The Serdarevic case is highly persuasive. That case also concerned the interplay of
conditions precedent and a party’s repudiation of a property purchase agreement. In Serdarevic,
the defendant Centex argued that its obligation to purchase one of the properties at issue had been
discharged because a town’s 2009 zoning amendments made it impossible to obtain government
approvals that were required conditions precedent to closing. 2012 WL 4054161, at *9. The
plaintiff Serdarevic did not dispute that the 2009 zoning amendments rendered that property
undevelopable as contemplated by the agreements; rather, Serdarevic argued that Centex had
anticipatorily repudiated the purchase agreement long before 2009. Id. at *14. The Serdarevic
court granted summary judgment for Centex. Id. at *21. In its initial ruling, the court agreed that
Centex had repudiated the contracts, but nevertheless granted summary judgment for Centex
because “that repudiation is immaterial because performance under the agreements was ultimately
rendered impossible.” Id. at *14. On a motion for reconsideration, the court affirmed its decision
but modified its reasoning. Serdarevic, 2012 WL 5992744, at *2. The court disavowed the
impossibility basis for its decision because Centex had not proven a separate element of the
impossibility defense that required it to show any change in zoning laws could not have been
foreseen at the time of contracting. Id. But the court still granted summary judgment in favor of
15
Centex, holding that “Defendant’s performance, however, is nonetheless excused because the
town’s zoning law caused a failure of a condition precedent to closure.” Id.

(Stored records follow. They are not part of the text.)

Crystal record: Ta6CN2 (P-31m)

The starting structure is that of Ta2N (P-31m), with 1/3 of the N replaced by C in one ordered arrangement.

Method
Structure relaxed by r2SCAN in the program VASP. Relaxed separately: PBE (VASP) and the machine-learned potential PET-OMat-S.

Computing times, on virtual CPUs of a shared server
Method | k-points | One run
r2SCAN (VASP) | 8×8×7 | not given
r2SCAN (GPAW) | 8×8×7 | 6.9 min on 8 CPUs
PBE (VASP) | 8×8×7 | not given
LAK (VASP) | 8×8×7 | not given
PET-OMat-S | n/a | under 1 s on 1 CPU
One run is the wall time to compute the 9-atom cell from scratch, at fixed geometry with those k-points, plus any analysis of its bands, orbitals and charges, which differs between methods.

The density of states is a broadened average over interpolated bands, and can be 20% or more from the value at the Fermi level itself. The formation energy's elemental references include diamond-cubic C.

Properties
Formation energy (eV/atom): r2SCAN gives −0.918, PBE gives −0.822, PET-OMat-S gives −0.825
Volume per atom (Å³): r2SCAN gives 13.49, PBE gives 13.64, PET-OMat-S gives 13.65
Bulk modulus (GPa): PET-OMat-S gives 276
Density of states within 0.4 eV of E_F (states/eV per atom): r2SCAN gives 0.30, PBE gives 0.33

It has no band gap in r2SCAN, and the states at the Fermi level are mainly Ta d.

Stability
At 0 K, PET-OMat-S finds no imaginary vibration in a supercell of 72 atoms.

Structure
Trigonal, P-31m (No. 162), with a = 5.331 Å, c = 4.933 Å
C 1a (0, 0, 0)
N 2d (1/3, 2/3, 1/2)
Ta 6k (0, 0.6658, 0.248)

So too here: even if Defendants’ repudiation in December 2015 constituted a breach, an
issue I need not decide, Defendants’ performance “is nonetheless excused because the [Amended
AOD] caused a failure of a condition precedent.” Id. Plaintiffs argue that in November 2017 the
Amended AOD satisfied the condition precedent posed by the AG Order, but offer little support
for that position outside of a citation to Paragraph 44 of Defendants’ 56.1 Statement, which they
argue constitutes an admission by Defendants that the condition was satisfied. (See Pls. Opp’n at
3.) Plaintiffs distort Defendants’ position. Defendants’ position is that the condition failed
because the Amended AOD only lifted the restrictions on Boymelgreen “for the limited purpose”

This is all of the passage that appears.